Northern California wildfire grows further after jumping highway

By Steve Gorman

(Reuters) - California's biggest and fiercest wildfire of the year grew larger as it raged for a seventh day through drought-parched chaparral and ranch lands north of Napa Valley wine country after jumping a highway that authorities hoped would slow its advance.

The blaze, dubbed the Rocky Fire, has charred some 65,000 acres, destroyed more than 50 buildings and displaced thousands of residents since erupting last week in the rugged canyons and foothills east of the town of Clearlake, about 110 miles north of San Francisco.

On Tuesday, nearly 7,000 structures, mostly homes, were listed as threatened, with more than 13,000 people placed under evacuation orders or advisories, according to the California Department of Forestry and Fire Prevention (Cal Fire).

What sparked the Rocky Fire was uncertain, but the blaze is one of nearly two dozen conflagrations that erupted across the state following thousands of dry lightning strikes in recent days, the bulk of them in northern California.

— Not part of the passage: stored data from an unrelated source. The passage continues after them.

P -8.454 15.852 8.452
In -8.824 5.872 8.81
In -11.768 8.8 8.763
In -5.828 8.774 8.839
In -8.78 11.738 8.787
In -11.663 14.599 8.813
In -2.992 11.725 8.859
In -14.633 11.843 8.863
P -10.067 16.08 10.076
P -13.259 7.339 10.234
P -7.246 13.156 10.241
P -10.303 4.386 10.292
P -7.309 7.272 10.31
P -10.257 10.23 10.259
P -4.319 10.16 10.347
P -13.161 13.236 10.333
P -16.113 10.427 10.391
In -11.752 5.909 11.741
In -11.75 11.667 11.749
In -5.793 11.724 11.683
In -8.811 14.587 11.67
In -11.741 17.245 11.75
In -8.769 8.79 11.76
In -14.689 14.594 11.828
P -7.373 10.407 13.115
P -13.235 10.223 13.241
P -10.331 13.226 13.169
P -10.24 7.334 13.254
P -16.24 13.165 13.269
P -13.421 16.082 13.412
In -8.862 11.823 14.633
In -11.835 14.595 14.679
In -17.477 14.878 14.834
P -15.032 15.855 15.038
P -10.374 10.402 16.126
P -13.262 13.159 16.241
In -14.842 14.861 17.488

One interstitial P atom (In27P28, charge +2, atomic moments summing to 0.5 μB), relaxed in r2SCAN+rVV10:
55
Lattice="-8.8288 0 8.8288 0 8.8288 8.8288 -8.8288 8.8288 0" pbc="T T T"
In -0.03 0.039 0.016
In -2.908 2.896 0.041
In -2.929 0.035 2.922
In -5.872 2.974 2.934
In -2.997 5.862 2.927
In -8.803 5.886 2.97
In -5.88 8.814 2.963
P -4.409 4.393 4.44
P -7.339 7.346 4.436
P -10.28 10.298 4.437
In -8.846 2.978 5.902
In -5.877 5.877 5.897
In -8.81 8.815 5.895
In -2.985 8.83 5.907
In -11.765 11.772 5.884
In -5.835 11.763 5.945
In -5.79 0.352 5.991
In -0.359 5.794 5.999
P -10.306 7.355 7.342
P -7.338 4.396 7.365
P -4.399 7.32 7.376
P -7.349 10.29 7.354
P -13.094 10.342 7.512
P -10.34 13.09 7.517
In -5.894 2.945 8.839
In -8.85 5.862 8.78
In -5.866 8.828 8.795
In -11.755 14.722 8.849
In -5.854 14.678 8.825
In -11.668 8.778 8.934
In -8.764 11.672 8.937
P -7.348 7.324 10.227
P -10.304 4.431 10.302
P -13.261 7.354 10.296
P -16.168 10.298 10.323
P -4.435 10.284 10.309
P -13.09 13.09 10.265
P -7.351 13.256 10.308
P -10.279 16.174 10.324
P -10.175 10.179 10.432
In -5.773 5.793 11.424
In -8.851 2.97 11.754
In -11.67 11.672 11.842
In -8.692 8.675 11.909
P -10.38 7.33 13.253
P -13.256 10.293 13.255
P -7.353 10.358 13.254
P -10.298 13.259 13.251
P -16.089 13.366 13.349
P -13.377 16.1 13.305
P -15.561 15.543 13.875
In -11.779 14.682 14.748
P -16.13 16.096 16.056
P -10.299 10.286 16.168
P -13.195 13.201 16.236

One interstitial P atom (In27P28, charge -2, atomic moments summing to 0.5 μB), loosely relaxed in r2SCAN+rVV10:
55
Lattice="-8.8288 0 8.8288 0 8.8288 8.8288 -8.8288 8.8288 0" pbc="T T T"
In -8.865 11.719 2.963
P -10.346 10.175 4.317
P -4.378 4.385 4.378
P -7.355 7.301 4.355
In -5.847 5.888 5.845
In -8.839 8.797 5.83
In -11.701 11.721 5.798
In -5.877 11.731 5.883
In -6.292 0.541 6.291
P -7.333 4.428 7.332
P -10.314 7.299 7.31
P -7.33 10.199 7.336
P -10.253 13.141 7.264
P -4.355 7.298 7.357
P -13.153 10.425 7.408
In -8.364 0.539 8.379
P -8.411 15.77 8.412
In -8.821 5.889 8.816
In -11.77 8.795 8.783
In -5.828 8.794 8.843
In -8.786 11.729 8.789
In -11.661 14.629 8.792
In -2.957 11.712 8.87
In -14.614 11.914 8.873
P -10.052 16.108 10.053
P -13.248 7.325 10.246
P -10.285 4.386 10.288
P -7.313 7.297 10.315
P -10.267 10.239 10.267
P -16.074 10.43 10.343
P -7.257 13.137 10.255
P -4.311 10.167 10.354
P -13.146 13.287 10.351
In -11.751 5.88 11.742
In -14.71 8.793 11.729
In -11.751 11.685 11.749
In -5.797 11.712 11.704
In -8.788 14.625 11.661
In -8.79 8.791 11.767
In -14.708 14.627 11.833
In -11.741 17.246 11.755
P -10.346 13.28 13.145
P -10.251 7.321 13.246
P -13.228 10.238 13.235
P -7.414 10.42 13.152
P -16.233 13.141 13.247
P -13.442 16.107 13.441
In -8.877 11.903 14.621
In -11.728 8.79 14.713
In -11.83 14.626 14.699
In -17.539 14.801 14.789
P -15.087 15.772 15.077
P -10.337 10.414 16.089
P -13.23 13.136 16.236
In -14.785 14.798 17.528

One interstitial In atom (In28P27, charge +3), relaxed in r2SCAN+rVV10:
55
Lattice="-8.8288 0 8.8288 0 8.8288 8.8288 -8.8288 8.8288 0" pbc="T T T"
In -0.053 0.055 0.056
In -2.852 2.846 0.062
In -5.865 5.878 0.198
In -2.859 0.053 2.86
In -0.059 2.848 2.852
In -5.866 2.944 2.952
In -8.798 5.882 2.95
In -2.952 5.854 2.956
In -5.88 8.793 2.956
P -4.405 4.392 4.414
P -7.335 7.329 4.415
P -10.286 10.277 4.436
In -5.877 0.194 5.878
In -2.944 2.942 5.872
In -8.801 2.951 5.88
In -11.55 5.89 5.883
In -5.872 5.866 5.878
In -0.197 5.878 5.867
In -8.795 8.797 5.867
In -2.953 8.793 5.883
In -5.877 11.548 5.874
P -7.34 4.397 7.344
P -4.406 7.329 7.342
P -10.253 7.385 7.394
P -13.195 10.313 7.386
P -7.378 10.255 7.383
P -10.317 13.199 7.377
In -5.877 2.951 8.803
In -8.796 5.862 8.796
In -2.944 5.882 8.805
In -11.746 8.839 8.841
In -5.866 8.795 8.794
In -8.821 11.765 8.825
P -10.286 4.43 10.289
P -13.187 7.374 10.328
P -7.394 7.387 10.255
P -16.135 10.275 10.288
P -10.291 10.312 10.292
P -4.435 10.275 10.29
P -13.206 13.206 10.265
P -7.369 13.198 10.325
P -10.281 16.141 10.289
In -5.884 5.893 11.551
In -8.842 8.842 11.746
In -11.758 11.768 11.759
P -10.324 7.377 13.191
P -13.197 10.254 13.201
P -7.384 10.314 13.198
P -16.184 13.215 13.223
P -10.26 13.204 13.208
P -13.231 16.176 13.235
In -14.698 14.686 14.7
P -10.284 10.274 16.14
P -13.218 13.213 16.187
P -16.168 16.16 16.174

P in place of one In atom (In26P28, charge +2), relaxed in r2SCAN+rVV10:
54
Lattice="-8.8288 0 8.8288 0 8.8288 8.8288 -8.8288 8.8288 0" pbc="T T T"
P 0 0.001 0.001
In -2.935 2.941 0.063
In -5.89 5.894 0.058
In -2.932 0.068 2.933
In -0.063 2.941 2.935
In -5.879 2.95 2.948
In -8.774 5.893 2.94
In -5.889 8.777 2.941
In -2.951 5.88 2.952
P -4.411 4.405 4.416
P -7.357 7.358 4.436
P -10.288 10.291 4.439
In -5.897 0.068 5.896
In -8.767 2.941 5.892
In -2.946 2.95 5.882
In -11.772 5.903 5.888
In -5.875 5.879 5.877
In -0.056 5.895 5.889
In -8.824 8.827 5.911
In -2.941 8.777 5.888
In -5.897 11.775 5.895
P -7.363 4.434 7.363
P -10.3 7.356 7.357
P -4.432 7.361 7.359
P -13.219 10.291 7.368
P -7.356 10.298 7.359
P -10.29 13.221 7.365
In -5.895 2.939 8.765
In -8.828 5.916 8.828
In -2.938 5.894 8.771
In -11.747 8.827 8.833
In -5.91 8.828 8.825
In -8.828 11.749 8.83
P -16.348 10.135 10.138
P -10.139 16.343 10.14
P -10.293 4.435 10.295
P -13.223 7.36 10.301
P -7.356 7.356 10.301
P -10.3 10.298 10.302
P -4.435 10.291 10.291
P -13.245 13.244 10.301
P -7.363 13.22 10.297
In -8.831 8.828 11.746
In -5.886 5.903 11.77
In -11.764 11.775 11.759
P -10.298 7.36 13.224
P -13.243 10.312 13.243
P -7.366 10.293 13.221
P -16.183 13.245 13.243
P -10.304 13.244 13.245
P -13.243 16.2 13.244
P -13.243 13.245 16.185
P -10.136 10.135 16.352
P -16.346 16.343 16.35

P in place of one In atom (In26P28, charge +1, atomic moments summing to 0.5 μB), loosely relaxed in r2SCAN+rVV10:
54
Lattice="-8.8288 0 8.8288 0 8.8288 8.8288 -8.8288 8.8288 0" pbc="T T T"
In -2.918 2.919 0.062
In -0.052 2.926 2.926
In -5.896 2.982 2.934
In -8.837 5.912 2.933
In -2.952 5.899 2.949
In -5.912 8.792 2.916
In -2.971 0.023 2.965
P -4.415 4.424 4.415
P -7.374 7.361 4.422
P -10.311 10.299 4.432
In -5.862 0.024 5.86
In -8.769 2.92 5.91
In -2.936 2.978 5.891
In -11.765 5.879 5.894
In -5.882 5.9 5.875
In -8.833 8.841 5.898
In -2.911 8.781 5.917
In -5.883 11.767 5.887
P -13.224 10.301 7.346
P -7.357 4.438 7.36
P -10.302 7.36 7.355
P -4.428 7.359 7.372
P -7.36 10.305 7.36
P -10.288 13.263 7.369
In -5.903 2.927 8.774
In -14.722 5.911 8.825
In -8.83 5.915 8.828
In -2.942 5.906 8.829
In -11.758 8.842 8.824
In -5.902 8.841 8.832
In -8.83 11.774 8.828
P -8.815 17.617 8.842
P -16.346 10.168 10.136
P -10.253 16.329 10.236
P -10.295 4.438 10.301
P -13.233 7.362 10.286
P -7.355 7.358 10.304
P -10.297 10.304 10.298
P -4.436 10.301 10.312
P -13.256 13.22 10.299
P -7.372 13.265 10.287
In -5.893 5.881 11.763
In -8.825 8.841 11.757
In -11.772 11.767 11.772
P -10.284 7.359 13.232
P -13.237 10.279 13.249
P -7.346 10.301 13.224
P -16.185 13.22 13.231
P -13.243 16.156 13.245
P -10.295 13.217 13.261
In -8.826 5.906 14.717
P -13.225 13.217 16.195
P -16.246 16.329 16.238
P -10.121 10.142 16.368

In in place of one P atom (In28P26, charge -2), loosely relaxed in r2SCAN+rVV10:
54
Lattice="-8.8288 0 8.8288 0 8.8288 8.8288 -8.8288 8.8288 0" pbc="T T T"
In -5.88 2.954 2.945
In -5.891 8.804 2.929
In -0.083 2.989 3.032
In -8.842 5.895 2.959
In -11.765 8.815 2.951
P -4.412 4.434 4.413
P -7.358 7.339 4.43
P -10.354 10.285 4.471
In -8.817 2.937 5.927
In -2.943 2.964 5.882
In -5.901 5.915 5.87
In -14.705 8.818 5.895
In -8.835 8.814 5.878
P -7.323 4.449 7.322
P -4.404 7.367 7.341
P -13.182 10.288 7.302
P -10.285 7.325 7.368
P -7.36 10.297 7.352
P -10.299 13.257 7.355
In -5.785 2.994 8.749
In -11.731 2.938 8.834
In -8.814 5.844 8.839
In -14.695 5.895 8.811
In -2.933 5.915 8.829
In -11.774 8.814 8.817
In -5.879 8.828 8.822
In -8.83 11.782 8.825
In -8.832 17.613 8.827
P -10.336 4.451 10.327
P -13.219 7.335 10.295
P -7.353 7.35 10.302
P -10.302 10.297 10.295
P -4.408 10.295 10.306
In -16.194 10.409 10.286
P -13.192 13.288 10.281
P -7.354 13.251 10.3
P -10.325 16.156 10.305
In -11.781 5.915 11.757
In -8.833 8.828 11.777
In -11.8 11.772 11.771
In -14.718 14.681 11.766
P -13.241 10.278 13.24
P -7.348 10.295 13.248
P -13.247 16.16 13.24
P -10.311 7.367 13.254
P -10.291 13.21 13.251
P -16.206 13.281 13.283
In -8.819 5.911 14.721
In -11.776 8.887 14.709
In -14.715 11.771 14.679
In -11.767 14.696 14.716
P -10.302 10.27 16.182
P -13.235 13.209 16.188
P -16.18 16.158 16.161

All of the blazes have been fed by thickets of vegetation left desiccated by four years of drought, and fire managers said they were bracing for hot, dry conditions to persist through summer.

Cal Fire resources already were stretched with more than 10,000 firefighters on the front lines statewide on Tuesday and all off-duty personnel called back to work.

At least 3,200 firefighters were assigned to the Rocky Fire alone, backed by 19 water-dropping helicopters, four air tankers and nearly 60 bulldozers, Cal Fire reported.

Firefighters had begun to gain some ground against the blaze as triple-digit temperatures and high winds abated on Monday, helping crews establish containment lines around 12 percent of the perimeter. But late that day, flames roared across a two-lane highway that fire managers were counting on to help block its advance.

By Tuesday morning another 5,000 acres had been scorched, marking a significant growth spurt for the fire but far less than the record 20,000 acres devoured in one five-hour period at its peak intensity on Saturday night. Smoke from the blaze was visible up to 80 miles to the south in Napa, one of California's renowned wine-making regions.

Ground crews focused Tuesday on carving additional fire breaks through chaparral and maintaining what perimeter control they had achieved, officials said.

Rising temperatures and lower humidity were forecast for Wednesday, followed by the possibility of more thunderstorms across the Sierras and coastal mountain ranges on Thursday.

President Barack Obama was briefed on the fires on Tuesday, the White House said. Governor Jerry Brown declared a state of emergency late last week.

Property losses from the Rocky Fire, by far the state's biggest this season, stood at 24 homes and 26 outbuildings that were destroyed last week, and portions of two highways through the area remained closed.

No serious injuries have been reported from the Rocky Fire. But a U.S. Forest Service ranger from South Dakota died last Thursday in a separate, smaller fire in the Modoc National Forest near California's border with Oregon.